A few basic algorithm available in C++ algorithm library were picked.

Compiler versions

  • Microsoft (R) C/C++ Optimizing Compiler Version 19.28.29333 for x86 (version from 2021)
  • Microsoft (R) C/C++ Optimizing Compiler Version 19.16.27023.1 for x86 (version from 2019)

For sake of completeness also GCC and Clang results are included. Please refer to the article dedicated to these compilers.

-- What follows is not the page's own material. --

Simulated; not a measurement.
{"material": "P6₃22 Ni₃N(10-11) on I4/mcm Mo₂B(101)", "family": "joints between two conductors", "design": {"substrate": "Mo2B", "film": "Ni3N", "fit": 1}, "method": "One abrupt interface between two stoichiometric slabs in vacuum, at 0 K, with the film strained to the substrate. Indices are on the axes of each space group's standard setting. Each crystal was relaxed beforehand in r²SCAN+rVV10 in VASP. The learned potential PET-MAD ranked its faces and endings, and with D3 chose the arrangement, and but for magnetic metals and some other magnets set the film's thinning and inner displacements and each slab's far face, which DFT holds as they are. r²SCAN+rVV10 in our DFT code (PAW, 480 eV, dipole correction) relaxed up to 6 Å on each side of the interface, and the same atoms of each slab alone, for up to three pairs of endings. The values are those of the pair with the highest work of separation less the cost of its two cuts, which is the potential's less what the bare slabs gain in DFT.", "check_against_measurements": {"summary": "The works were compared with published values for 30 pairs. The 6 pairs of solid elements, whose values rest on estimated surface energies, were 0.27 J/m² off (root mean square), but the 24 of a metal on a carbide, nitride or boride, mostly measured as liquid drops and then raised by 28% (the median by which the solid metals' calculated surface energies exceed their liquids' measured surface tensions), were 1.3 J/m² too high on average, and their differences hardly beat predicting none (1.15 against 1.26 J/m²). The work functions of 41 faces, nearly all of elements, were 0.31 eV off, and 0.11 eV too low on average. Works between other compounds, and the distance, are unchecked. About a fifth of the library was added after this comparison: most of its magnets, ordered alloys and semimetals, every crystal of over 24 atoms, and those with Pr, Nd or a noble gas.", "properties": {"work of separation": {"bar": "missed, with an error in a change of 1.18 J/m², against a bar of 0.45 and 1.44 for predicting no change", "least_change_taken_as_resolved": "1.45 J/m²"}, "contact potential": {"bar": "missed, with an error in a change of 0.41 eV, against a bar of 0.30 and 0.82 for predicting no change", "least_change_taken_as_resolved": "0.45 eV"}}}, "warnings": ["Nothing tests how far the two crystals would react in time, or whether this interface could be grown. Other faces, endings or oxygen contents can give very different values."], "caution": "Some of these results are doubtful; see the notes after them.", "substrate": {"formula": "Mo2B", "space_group": "I4/mcm", "lattice_lengths_A": [5.533, 5.533, 4.753], "face": "(101)", "cells_in_the_ending": 1, "outer_planes_before_relaxing": "MoB, Mo at 0.6 Å, MoB at 1.9 Å, Mo at 2.4 Å", "on_the_relaxed_bare_face": "each element's outermost atom lies at a depth of 0.0 Å for Mo and 0.3 Å for B", "bare_work_function_eV": 4.1}, "film": {"formula": "Ni3N", "space_group": "P6_322", "lattice_lengths_A": [4.57, 4.57, 4.228], "face": "(10-11)", "cells_in_the_ending": 1, "outer_planes_before_relaxing": "Ni, Ni at 0.5 Å, Ni at 1.0 Å, NiN at 1.6 Å", "on_the_relaxed_bare_face": "each element's outermost atom lies at a depth of 0.0 Å for Ni and 1.4 Å for N", "note": "The lattice lengths are the unstrained crystal's, and the bare levels the strained film's.", "bare_work_function_eV": 4.42}, "fit": "3 cells of Ni₃N(10-11) on 4 of Mo₂B(101), with [01-1-1] along [13-1], in 80.7 Å² and 180 atoms; the film is strained by +4.4% and −2.6% in the plane and −0.8% along its normal", "values": {"work_of_separation_J_per_m2": 5.17, "shortest_distance_across_A": 1.89, "contact_potential_eV": 0.32}, "standard_errors": {}, "definitions": {"work_of_separation_J_per_m2": "The energy to part the interface into two relaxed slabs, with the film still strained.", "shortest_distance_across_A": "The shortest distance between an atom of the substrate and one of the film.", "contact_potential_eV": "The film's work function less the substrate's, on the bare faces that join."}, "search": ["the learned potential PET-MAD, with D3's dispersion, relaxed 48 placings of 3 pairs of endings, and has a work of separation of 5.23 J/m² for this one", "Mo₂B ends, before relaxing and in one cell of its face, in MoB, Mo at 0.6 Å, MoB at 1.9 Å, Mo at 2.4 Å", "Ni₃N ends, before relaxing and in one cell of its face, in Ni, Ni at 0.5 Å, Ni at 1.0 Å, NiN at 1.6 Å", "Ni₃N is chiral, and the search may have laid it in either hand"], "other_endings": ["in the same DFT with Ni₃N ending in Ni, Ni at 0.5 Å, NiN at 1.1 Å, NiN at 1.6 Å, which ranks 0.37 J/m² behind: contact potential +0.36 eV and work of separation 4.66 J/m², with a bare work function of 4.47 eV for Ni₃N and Ni–B nearest across (its joined cell's furthest atom, of Ni, moved 2.22 Å; less sure, for a rearranged joined cell and the start of a reaction or of mixing)", "in the same DFT with Ni₃N ending in Ni, NiN at 0.6 Å, NiN at 1.1 Å, Ni at 1.4 Å, which ranks 0.62 J/m² behind: contact potential +0.57 eV and work of separation 4.41 J/m², with a bare work function of 4.68 eV for Ni₃N and Ni–B nearest across (its joined cell's furthest atom, of Ni, moved 2.00 Å; less sure, for a rearranged joined cell)"], "bonding": "shortest distance across 1.89 Å (Ni–B, the film's atom first); contacts within 1.17 times their covalent radii and 0.7 Å of both atoms' shortest: Ni–B 8.7 per nm² at 1.89–2.40 Å, Ni–Mo 40.9 per nm² at 2.42–3.19 Å", "structure": {"cell_A": [[-2.11, 8.817, 0.0], [-9.156, 0.0, 0.0], [0.0, 0.0, 35.84]], "symbols": "Mo B Mo Mo B Mo Mo B Mo Mo B Mo Mo B Mo Mo B Mo Mo B Mo Mo B Mo Mo B Mo Mo B Mo Mo B Mo Mo B Mo Mo B Mo Mo B Mo Mo B Mo Mo B Mo Mo B Mo Mo B Mo Mo B Mo Mo B Mo Mo B Mo Mo B Mo Mo B Mo Mo B Mo Mo B Mo Mo B Mo Mo B Mo Mo B Mo Ni N Ni N Ni Ni Ni Ni Ni N Ni N Ni Ni Ni Ni Ni N Ni N Ni Ni Ni Ni Ni N Ni N Ni Ni Ni Ni Ni N Ni N Ni Ni Ni Ni Ni N Ni N Ni Ni Ni Ni Ni N Ni N Ni Ni Ni Ni Ni N Ni N Ni Ni Ni Ni Ni N Ni N Ni Ni Ni Ni Ni N Ni N Ni Ni Ni Ni Ni N Ni N Ni Ni Ni Ni Ni N Ni N Ni Ni Ni Ni", "substrate_atoms": 84, "positions_from_the_learned_potential_A": [[-5.64, 8.29, 6.5], [-5.88, 5.99, 6.81], [-3.5, 6.64, 6.94], [-4.63, 4.54, 8.12], [-6.86, 5.26, 8.33], [-5.79, 7.27, 8.76], [-3.54, 6.53, 9.92], [-2.45, 8.58, 10.3], [-5.92, 4.78, 10.51], [-5.89, 7.13, 11.74], [-3.6, 7.68, 12.03], [-3.68, 5.33, 12.32], [-5.99, 4.74, 13.54], [-4.79, 6.82, 13.75], [-2.53, 7.32, 14.13], [-3.84, 5.26, 15.25], [-6.16, 5.75, 15.74], [-4.94, 7.83, 15.9], [-2.66, 7.27, 17.1], [-7.1, 4.95, 17.26], [-4.8, 5.63, 17.63], [-2.29, 3.89, 6.5], [-2.54, 1.58, 6.81], [-9.32, 2.23, 6.94], [-1.28, 0.14, 8.12], [-3.52, 0.85, 8.33], [-2.45, 2.87, 8.76], [-9.35, 2.12, 9.92], [-8.26, 4.17, 10.3], [-2.58, 0.37, 10.51], [-2.55, 2.72, 11.74], [-9.42, 3.28, 12.03], [-0.34, 0.92, 12.32], [-2.66, 0.33, 13.56], [-1.42, 2.41, 13.71], [-8.31, 2.88, 14.14], [-0.54, 0.87, 15.31], [-2.84, 1.35, 15.84], [-1.5, 3.38, 15.85], [-8.43, 2.85, 17.24], [-3.86, 0.66, 17.25], [-1.57, 0.92, 17.8], [-10.21, 8.29, 6.5], [-10.46, 5.99, 6.81], [-8.08, 6.64, 6.94], [-9.2, 4.54, 8.12], [-2.28, 5.26, 8.33], [-10.37, 7.27, 8.76], [-8.12, 6.53, 9.92], [-7.02, 8.58, 10.3], [-1.34, 4.78, 10.51], [-10.47, 7.13, 11.74], [-8.18, 7.68, 12.03], [-8.26, 5.33, 12.32], [-1.41, 4.73, 13.53], [-9.37, 6.79, 13.77], [-7.1, 7.31, 14.14], [-8.39, 5.24, 15.31], [-1.56, 5.74, 15.69], [-9.52, 7.83, 15.9], [-7.28, 7.25, 17.11], [-2.54, 4.92, 17.03], [-9.39, 5.63, 17.67], [-6.87, 3.89, 6.5], [-7.12, 1.58, 6.81], [-4.74, 2.23, 6.94], [-5.86, 0.14, 8.12], [-8.1, 0.85, 8.33], [-7.03, 2.87, 8.76], [-4.78, 2.12, 9.92], [-3.68, 4.17, 10.3], [-7.16, 0.37, 10.51], [-7.13, 2.72, 11.74], [-4.84, 3.28, 12.03], [-4.92, 0.92, 12.32], [-7.23, 0.32, 13.55], [-6.0, 2.4, 13.73], [-3.73, 2.88, 14.14], [-5.1, 0.88, 15.35], [-7.45, 1.35, 15.76], [-6.13, 3.4, 15.86], [-3.83, 2.93, 17.19], [-8.47, 0.6, 17.17], [-6.25, 1.02, 17.69], [-9.55, 5.89, 29.34], [-4.32, 7.07, 29.24], [-4.89, 5.41, 29.01], [-10.23, 7.51, 28.85], [-2.7, 6.68, 28.59], [-8.92, 0.25, 28.15], [-5.19, 7.49, 27.64], [-9.72, 6.95, 27.11], [-3.8, 5.36, 26.7], [-0.47, 0.64, 26.48], [-2.96, 7.67, 26.2], [-4.63, 6.9, 25.97], [-6.29, 6.1, 25.74], [-1.65, 5.54, 25.29], [-8.7, 6.91, 24.79], [-4.09, 6.31, 24.3], [-1.91, 7.71, 23.85], [-2.35, 5.93, 23.62], [-6.5, 7.08, 23.36], [-0.62, 0.42, 23.1], [-4.42, 8.48, 22.9], [-5.23, 4.94, 22.48], [-3.24, 6.45, 22.06], [-2.12, 8.66, 21.42], [-5.52, 7.1, 20.97], [-5.98, 5.32, 20.79], [-9.91, 6.34, 20.39], [-2.64, 5.77, 20.55], [-4.33, 4.85, 20.1], [-3.35, 7.47, 19.64], [-6.89, 5.74, 19.15], [-2.42, 5.51, 18.84], [-2.04, 0.01, 29.34], [-5.96, 1.19, 29.24], [-8.65, 8.35, 29.01], [-2.72, 1.63, 28.85], [-4.35, 0.81, 28.59], [-3.52, 3.19, 28.15], [-6.84, 1.61, 27.64], [-2.21, 1.07, 27.11], [-7.55, 8.3, 26.7], [-4.23, 3.58, 26.48], [-4.61, 1.8, 26.2], [-6.28, 1.02, 25.97], [-7.93, 0.22, 25.74], [-5.4, 8.48, 25.29], [-1.19, 1.03, 24.79], [-5.73, 0.43, 24.3], [-3.59, 1.83, 23.85], [-4.02, 0.05, 23.59], [-8.09, 1.17, 23.33], [-4.4, 3.37, 23.1], [-6.04, 2.52, 22.91], [-8.94, 7.85, 22.33], [-4.74, 0.44, 21.9], [-3.78, 2.74, 21.44], [-7.06, 1.14, 20.65], [-9.62, 8.17, 20.61], [-2.43, 0.63, 20.47], [-6.23, 8.69, 20.26], [-7.88, 7.96, 19.78], [-4.52, 1.51, 19.33], [-10.18, 8.3, 18.79], [-5.51, 8.06, 18.63], [-5.8, 2.95, 29.34], [-9.72, 4.13, 29.24], [-1.14, 2.47, 29.01], [-6.48, 4.57, 28.85], [-8.1, 3.74, 28.59], [-7.27, 6.12, 28.15], [-1.44, 4.55, 27.64], [-5.96, 4.01, 27.11], [-9.2, 2.42, 26.7], [-7.98, 6.52, 26.48], [-8.36, 4.73, 26.2], [-10.03, 3.96, 25.97], [-2.53, 3.16, 25.74], [-7.05, 2.61, 25.29], [-4.94, 3.97, 24.79], [-9.49, 3.37, 24.3], [-7.36, 4.76, 23.86], [-7.74, 2.96, 23.61], [-2.73, 4.14, 23.35], [-8.18, 6.31, 23.13], [-9.83, 5.49, 22.88], [-1.41, 2.01, 22.47], [-8.53, 3.34, 21.98], [-7.68, 5.71, 21.47], [-1.76, 4.16, 20.91], [-2.06, 2.37, 20.79], [-6.34, 3.5, 20.67], [-7.94, 2.69, 20.36], [-9.57, 1.9, 19.99], [-8.68, 4.19, 19.63], [-1.55, 3.39, 18.41], [-5.99, 3.5, 18.4]], "relaxed_positions_A": [[-5.64, 8.29, 6.5], [-5.88, 5.99, 6.81], [-3.5, 6.64, 6.94], [-4.63, 4.54, 8.12], [-6.86, 5.26, 8.33], [-5.79, 7.27, 8.76], [-3.54, 6.53, 9.92], [-2.45, 8.58, 10.3], [-5.92, 4.78, 10.51], [-5.89, 7.13, 11.74], [-3.6, 7.68, 12.03], [-3.68, 5.33, 12.32], [-5.99, 4.73, 13.54], [-4.8, 6.81, 13.76], [-2.53, 7.32, 14.14], [-3.83, 5.25, 15.25], [-6.14, 5.77, 15.73], [-4.94, 7.85, 15.92], [-2.67, 7.26, 17.1], [-7.12, 4.94, 17.31], [-4.8, 5.6, 17.62], [-2.29, 3.89, 6.5], [-2.54, 1.58, 6.81], [-9.32, 2.23, 6.94], [-1.28, 0.14, 8.12], [-3.52, 0.85, 8.33], [-2.45, 2.87, 8.76], [-9.35, 2.12, 9.92], [-8.26, 4.17, 10.3], [-2.58, 0.37, 10.51], [-2.55, 2.72, 11.74], [-9.42, 3.28, 12.03], [-0.34, 0.92, 12.32], [-2.65, 0.33, 13.56], [-1.4, 2.42, 13.7], [-8.3, 2.89, 14.13], [-0.52, 0.89, 15.32], [-2.82, 1.36, 15.86], [-1.48, 3.39, 15.85], [-8.41, 2.86, 17.25], [-3.84, 0.65, 17.29], [-1.55, 0.9, 17.83], [-10.21, 8.29, 6.5], [-10.46, 5.99, 6.81], [-8.08, 6.64, 6.94], [-9.2, 4.54, 8.12], [-2.28, 5.26, 8.33], [-10.37, 7.27, 8.76], [-8.12, 6.53, 9.92], [-7.02, 8.58, 10.3], [-1.34, 4.78, 10.51], [-10.47, 7.13, 11.74], [-8.18, 7.68, 12.03], [-8.26, 5.33, 12.32], [-1.4, 4.74, 13.54], [-9.37, 6.79, 13.79], [-7.11, 7.32, 14.15], [-8.37, 5.25, 15.33], [-1.55, 5.76, 15.69], [-9.51, 7.85, 15.92], [-7.27, 7.25, 17.12], [-2.52, 4.92, 17.03], [-9.42, 5.62, 17.68], [-6.87, 3.89, 6.5], [-7.12, 1.58, 6.81], [-4.74, 2.23, 6.94], [-5.86, 0.14, 8.12], [-8.1, 0.85, 8.33], [-7.03, 2.87, 8.76], [-4.78, 2.12, 9.92], [-3.68, 4.17, 10.3], [-7.16, 0.37, 10.51], [-7.13, 2.72, 11.74], [-4.84, 3.28, 12.03], [-4.92, 0.92, 12.32], [-7.22, 0.32, 13.56], [-5.99, 2.4, 13.74], [-3.72, 2.87, 14.14], [-5.07, 0.89, 15.38], [-7.43, 1.36, 15.75], [-6.1, 3.42, 15.88], [-3.82, 2.92, 17.24], [-8.48, 0.6, 17.2], [-6.24, 1.01, 17.71], [-9.56, 5.87, 29.37], [-4.33, 7.05, 29.27], [-4.9, 5.39, 29.05], [-10.24, 7.49, 28.89], [-2.71, 6.67, 28.63], [-8.93, 0.23, 28.19], [-5.2, 7.47, 27.68], [-9.73, 6.94, 27.15], [-3.81, 5.35, 26.74], [-0.48, 0.63, 26.52], [-2.97, 7.66, 26.24], [-4.64, 6.88, 26.01], [-6.3, 6.08, 25.77], [-1.66, 5.53, 25.33], [-8.71, 6.89, 24.83], [-4.1, 6.29, 24.33], [-1.94, 7.69, 23.88], [-2.37, 5.91, 23.67], [-6.52, 7.08, 23.38], [-0.62, 0.41, 23.14], [-4.42, 8.46, 22.93], [-5.26, 4.93, 22.51], [-3.24, 6.41, 22.09], [-2.11, 8.64, 21.45], [-5.55, 7.09, 21.0], [-6.03, 5.3, 20.84], [-9.92, 6.31, 20.36], [-2.66, 5.81, 20.55], [-4.38, 4.89, 20.15], [-3.33, 7.46, 19.67], [-6.88, 5.72, 19.19], [-2.51, 5.44, 18.85], [-2.05, -0.0, 29.37], [-5.97, 1.17, 29.27], [-8.66, 8.33, 29.05], [-2.73, 1.61, 28.89], [-4.36, 0.79, 28.63], [-3.53, 3.17, 28.19], [-6.85, 1.59, 27.68], [-2.22, 1.06, 27.15], [-7.56, 8.28, 26.74], [-4.24, 3.57, 26.52], [-4.62, 1.78, 26.24], [-6.29, 1.0, 26.01], [-7.94, 0.2, 25.77], [-5.41, 8.47, 25.33], [-1.2, 1.01, 24.83], [-5.74, 0.41, 24.33], [-3.6, 1.81, 23.88], [-4.02, 0.04, 23.63], [-8.1, 1.16, 23.36], [-4.42, 3.36, 23.15], [-6.04, 2.51, 22.94], [-8.96, 7.84, 22.35], [-4.75, 0.44, 21.93], [-3.8, 2.74, 21.47], [-7.07, 1.11, 20.63], [-9.61, 8.14, 20.62], [-2.43, 0.61, 20.5], [-6.22, 8.68, 20.3], [-7.86, 7.95, 19.78], [-4.58, 1.48, 19.41], [-10.16, 8.28, 18.8], [-5.48, 8.05, 18.66], [-5.81, 2.94, 29.37], [-9.73, 4.11, 29.27], [-1.15, 2.45, 29.05], [-6.49, 4.55, 28.89], [-8.11, 3.73, 28.63], [-7.28, 6.11, 28.19], [-1.45, 4.53, 27.68], [-5.97, 4.0, 27.15], [-9.21, 2.41, 26.74], [-7.99, 6.5, 26.52], [-8.37, 4.72, 26.24], [-10.04, 3.94, 26.01], [-2.54, 3.14, 25.77], [-7.06, 2.59, 25.33], [-4.95, 3.95, 24.83], [-9.5, 3.35, 24.33], [-7.38, 4.75, 23.89], [-7.75, 2.95, 23.66], [-2.74, 4.13, 23.37], [-8.2, 6.31, 23.17], [-9.85, 5.49, 22.9], [-1.43, 1.99, 22.48], [-8.52, 3.33, 22.02], [-7.71, 5.7, 21.51], [-1.78, 4.15, 20.88], [-2.1, 2.36, 20.82], [-6.32, 3.45, 20.68], [-7.94, 2.67, 20.41], [-9.59, 1.92, 20.07], [-8.67, 4.15, 19.65], [-1.49, 3.39, 18.4], [-5.99, 3.49, 18.43]], "largest_force_eV_per_A": 0.064}, "notes_on_the_results": {"warnings": ["The joined cell has rearranged, moving an atom of Ni in Ni₃N by 1.9 Å, and another search could end elsewhere.", "The crystals have begun to react or mix, and the values include that. These atoms have lost at least half of their shortest bonds to their own crystal, and are bonded to the other: 2 Ni of Ni₃N (from N to B)."]}, "run_times": ["structure search with the learned potential PET-MAD and D3 (180 atoms): 672 s on 16 vCPUs (AMD EPYC).", "r²SCAN+rVV10 relaxation of a slab in our DFT code, 7 runs (84 to 180 atoms): 45 to 667 s each on 16 vCPUs (AMD EPYC).", "r²SCAN+rVV10 single point of a slab in our DFT code, 7 runs (84 to 180 atoms): 67 to 609 s each on 16 vCPUs (AMD EPYC, Intel Xeon)."]}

  • Debian GCC 10.2.1 20210108
  • Debian clang version 11.0.1-2

MSVC compiler flags

  • AVX2: /O2 /arch:AVX2
  • AVX512: /O2 /arch:AVX512

Results

algorithm procedure MSVC 19.28.29333 MSVC 19.16.27023.1 GCC 10 Clang 11
    AVX2 AVX512 AVX2 AVX512 AVX2 AVX512 AVX2 AVX512
accumulate — custom accumulate_custom_epi8 no no no --- no no no no
  accumulate_custom_epi32 yes yes yes --- yes yes yes yes
accumulate — default accumulate_epi8 yes yes yes --- yes yes yes yes
  accumulate_epi32 yes yes yes --- yes yes yes yes
all_of all_of_epi8 no no no --- no no no no
  all_of_epi32 no no no --- no no no no
any_of any_of_epi8 no no no --- no no no no
  any_of_epi32 no no no --- no no no no
copy copy_epi8 no no no --- no no[1] no no
  copy_epi32 no no no --- no no[1] no no
copy_if copy_if_epi8 no no no --- no no[1] no no
  copy_if_epi32 no no no --- no no[1] no no
count count_epi8 yes yes yes --- yes yes yes yes
  count_epi32 yes yes yes --- yes yes yes yes
count_if count_if_epi8 no no no --- yes yes yes yes
  count_if_epi32 no no no --- yes yes yes yes
fill fill_epi8 no[2] no[2] no --- no[2] no[2] no[2] no[2]
  fill_epi32 no[3] no[3] no --- yes yes yes yes
find find_epi8 no[4] no[4] no[4] --- no no no no
  find_epi32 no no no --- no no no no
find_if find_if_epi8 no no no --- no no no no
  find_if_epi32 no no no --- no no no no
is_sorted is_sorted_epi8 no no no --- no no no no
  is_sorted_epi32 no no no --- no no no no
none_of none_of_epi8 no no no --- no no no no
  none_of_epi32 no no no --- no no no no
remove remove_epi8 no no no --- no no no no
  remove_epi32 no no no --- no no no no
remove_if remove_if_epi8 no no no --- no no no no
  remove_if_epi32 no no no --- no no no no
replace replace_epi8 no no no --- no yes yes yes
  replace_epi32 no no no --- yes yes yes yes
replace_if replace_if_epi8 no no no --- no yes no no
  replace_if_epi32 no no no --- yes yes no no
reverse reverse_epi8 no[5] no[5] no[5] --- yes yes no no
  reverse_epi32 no[6] no[6] no[6] --- yes yes no no
transform — abs transform_abs_epi8 yes yes yes --- yes yes yes yes
  transform_abs_epi32 yes yes yes --- yes yes yes yes
transform — increment transform_inc_epi8 yes yes yes --- yes yes yes yes
  transform_inc_epi32 yes yes yes --- yes yes yes yes
transform — negation transform_neg_epi8 yes yes no --- yes yes yes yes
  transform_neg_epi32 yes yes no --- yes yes yes yes
unique unique_epi8 no no no --- no no no no
  unique_epi32 no no no --- no no no no
[1](1, 2, 3, 4) SIMD instructions present, but not in the main loop
[2](1, 2, 3, 4, 5, 6) calls memset
[3](1, 2) emits rep stosd
[4](1, 2, 3) calls memchr
[5](1, 2, 3) calls ___std_reverse_trivially_swappable_1
[6](1, 2, 3) calls ___std_reverse_trivially_swappable_4

Summary

  1. First of all, kudos to the MSVC team for bringing AVX512 to the Windows world.
  2. Unfortunately, there's no big progress in autovectorization. MSVC learnt only how to deal with a transform with negate operation.
  3. The MSVC optimizer correctly detected reverse algorithm and inserted calls to some already optimized library functions ___std_reverse_trivially_swappable_{1,4}.
  4. The set of algorithms MSVC can autovectorize is smaller than GCC & Clang can handle.

Source code

All implementations are available at github.